AHH AHH AHH BOBBY HOWREY! You might remember Bobby from one of the greatest ever Gil Thorp plots, when he was the sweater-vest-clad megalomaniac student manager who hooked up one of the Mudlarks with Adderall but it was OK because it was actually just baby aspirin, but Gil was too square and didn’t think it was OK and so Bobby ended up coaching literal children down at the rec center. Now, four years later, he’s all grown up, with the much more grown-up name “Robby” and an actual website, so he’s ready to destroy Gil and his regime of mediocrity, in which you’re not allowed to give fake performance-enhancing drugs to players even if it helps you win!

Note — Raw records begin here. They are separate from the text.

First-principles data

r²SCAN gives Li4WO5 (space group I4) a mass per unit volume of 5.49 g/cc, an energy relative to the most stable decomposition products of 31 meV per atom and a cohesion energy of 5.20 eV atom⁻¹.

r2SCAN+rVV10 predicts that In₄AsP₃ (space group P4̄3m) has a mass per unit volume of 4.98 g/cc, an energy relative to the most stable decomposition products of 4 meV per atom and a cohesion energy of 3.39 eV atom⁻¹.

r2SCAN+rVV10 gives Mg₅Al₇O₁₆ (space group P2/m) a mass per unit volume of 3.51 g/cc, an energy relative to the most stable decomposition products of 58 meV per atom, a cohesion energy of 6.05 eV atom⁻¹ and a total density of states (TDOS) at EF of 0.22 per eV per atom.

r²SCAN predicts that HoNi₂Al₅ (space group Immm) has a mass per unit volume of 5.41 g/cc, an energy relative to the most stable decomposition products of 17 meV per atom and a total density of states (TDOS) at EF of 0.28 per eV per atom.

r²SCAN gives GdPdAl (space group P6̄2m) a mass per unit volume of 7.97 g/cc, an energy relative to the most stable decomposition products of 11 meV per atom, a cohesion energy of 4.76 eV atom⁻¹ and a total density of states (TDOS) at EF of 0.55 per eV per atom.

r²SCAN gives TiIn (space group P4/mmm) a mass per unit volume of 6.98 g/cc, an energy relative to the most stable decomposition products of -25 meV per atom, a cohesion energy of 3.80 eV atom⁻¹ and a total density of states (TDOS) at EF of 0.38 per eV per atom.

rev-vdW-DF2 gives NaZr₃Te₆ (space group P3̄1m) a mass per unit volume of 5.61 g/cc, an energy relative to the most stable decomposition products of 6 meV per atom and a total density of states (TDOS) at EF of 0.41 per eV per atom.

r²SCAN predicts that UPd₂Al₃ (space group P6/mmm) has a mass per unit volume of 8.33 g/cc, an energy relative to the most stable decomposition products of -31 meV per atom, a cohesion energy of 4.80 eV atom⁻¹ and a total density of states (TDOS) at EF of 0.31 per eV per atom.

In the lab, CsTeF5 (orthorhombic, Pnma) shows a density of 4.12 g/cm³ (single crystal, measured density). r2SCAN+rVV10 gives cesium pentafluorotellurate(IV) (space group Pbcm) a mass per unit volume of 4.46 g/cc, an energy relative to the most stable decomposition products of 18 meV per atom and a cohesion energy of 3.71 eV atom⁻¹.

r2SCAN+rVV10 predicts that LiCeCuTe₄ (space group P4/nmm) has a mass per unit volume of 6.36 g/cc, an energy relative to the most stable decomposition products of 58 meV per atom, a cohesion energy of 3.75 eV atom⁻¹ and a total density of states (TDOS) at EF of 0.38 per eV per atom.

In the lab, IrAsSe (pyrite type, Pa-3) shows a density of 10.97 g/cm³ (298 K, X-ray density). r2SCAN+rVV10 gives IrAsSe (space group P2₁3) a mass per unit volume of 10.89 g/cc, an energy relative to the most stable decomposition products of 8 meV per atom and a cohesion energy of 5.07 eV atom⁻¹.

r²SCAN predicts that K₂PtAs₂ (space group Cmcm) has a mass per unit volume of 5.00 g/cc, an energy relative to the most stable decomposition products of 7 meV per atom and a cohesion energy of 3.24 eV atom⁻¹.

r²SCAN predicts that SrHfP₂ (space group R3̄m) has a mass per unit volume of 5.99 g/cc, an energy relative to the most stable decomposition products of -57 meV per atom, a cohesion energy of 5.13 eV atom⁻¹ and a total density of states (TDOS) at EF of 0.09 per eV per atom.

r²SCAN gives ScZr₃Sb₂ (space group I4mm) a mass per unit volume of 6.82 g/cc, an energy relative to the most stable decomposition products of 3 meV per atom, a cohesion energy of 5.16 eV atom⁻¹ and a total density of states (TDOS) at EF of 0.92 per eV per atom.

HSE predicts that Ho₂MgTiO₆ (space group P2₁/c) has a mass per unit volume of 7.44 g/cc and an energy relative to the most stable decomposition products of 11 meV per atom.

r2SCAN+rVV10 predicts that TlNbOI₄ (space group C2) has a mass per unit volume of 6.03 g/cc, an energy relative to the most stable decomposition products of -8 meV per atom and a cohesion energy of 3.62 eV atom⁻¹.

r²SCAN predicts that Ta₁₂Al₃BC₈ (space group P6̄2m) (no spin) has a mass per unit volume of 12.72 g/cc, a cohesion energy of 7.89 eV atom⁻¹ and a total density of states (TDOS) at EF of 0.271 per eV per atom.

When HfBe2 (P6/mmm) is measured, the density is 8.322 g/cm³ (X-ray density). r²SCAN gives HfBe₂ (space group P6/mmm) a mass per unit volume of 8.33 g/cc, an energy relative to the most stable decomposition products of 3 meV per atom, a cohesion energy of 4.85 eV atom⁻¹ and a total density of states (TDOS) at EF of 0.49 per eV per atom.

r²SCAN gives LaAgAs2 (space group Pbcm) a mass per unit volume of 7.15 g/cc, an energy relative to the most stable decomposition products of -32 meV per atom, a cohesion energy of 4.09 eV atom⁻¹ and a total density of states (TDOS) at EF of 0.09 per eV per atom.

r²SCAN gives In₃GaO₆ (space group R3̄) a mass per unit volume of 6.93 g/cc, an energy relative to the most stable decomposition products of 19 meV per atom and a cohesion energy of 4.57 eV atom⁻¹.

r²SCAN gives La₃Pd₅Si (space group Imma) a mass per unit volume of 8.56 g/cc, an energy relative to the most stable decomposition products of -1 meV per atom, a cohesion energy of 5.02 eV atom⁻¹ and a total density of states (TDOS) at EF of 0.47 per eV per atom.

HSE gives Cu₈Ti₁₅SbO₄₀ (space group P1) a mass per unit volume of 4.83 g/cc and an energy relative to the most stable decomposition products of 67 meV per atom.

r²SCAN predicts that Ga2AlN3 (space group Cmc21) has a mass per unit volume of 5.21 g/cc, an energy relative to the most stable decomposition products of 1 meV per atom and a cohesion energy of 4.90 eV atom⁻¹.

r2SCAN+rVV10 predicts that Mg5O4(OH)2 (space group R-3m) has a mass per unit volume of 3.25 g/cc, an energy relative to the most stable decomposition products of 12 meV per atom and a cohesion energy of 4.96 eV atom⁻¹.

Because we all become exactly what we hate most, I make fun of the newspaper comics for being helplessly mired in nostalgia but absolutely love the Gil Thorp plots where wronged players from years past reappear to blame Gil for their problems, like when Steve Luhm, who was a social justice warrior before it was cool, came back as a disgruntled janitor, or when Marty DeJong stalked Gil with baseballs because Gil’s inadequate coaching ruined Marty’s arm and his life. I’m definitely looking forward to learning how B/Robby’s exile to the Milford Recreation Center failed to teach him any kind of lesson at all, but rather left him a twisted, broken soul intent on billboard-delivered vengeance.

Rex Morgan, M.D., 1/10/19

We all knew as soon as we saw that Brayden wore his baseball cap backwards that he didn’t play by society’s rules — the brim is supposed to go foreward, to shield your face from the sun, but he just doesn’t care! So it should’t come as a surprise that he’s tearing the mask off society’s polite fictions before this plane’s even left the gate. The air marshals are helpless: there’s nothing in FAA regulations that authorizes them to stop someone from dropping truth bombs.

Mark Trail, 1/10/19

You!?” Mark bellows with total conviction, having recognized our culprit as, uh … this dude? Does anyone know who he’s supposed to be? I’m so tired, you guys.

Family Circus, 1/10/19

Big Daddy Keane’s little smile is the expression of a man who’s just found a loophole. “She said ‘four children’ … but she didn’t say which four children, now did she?”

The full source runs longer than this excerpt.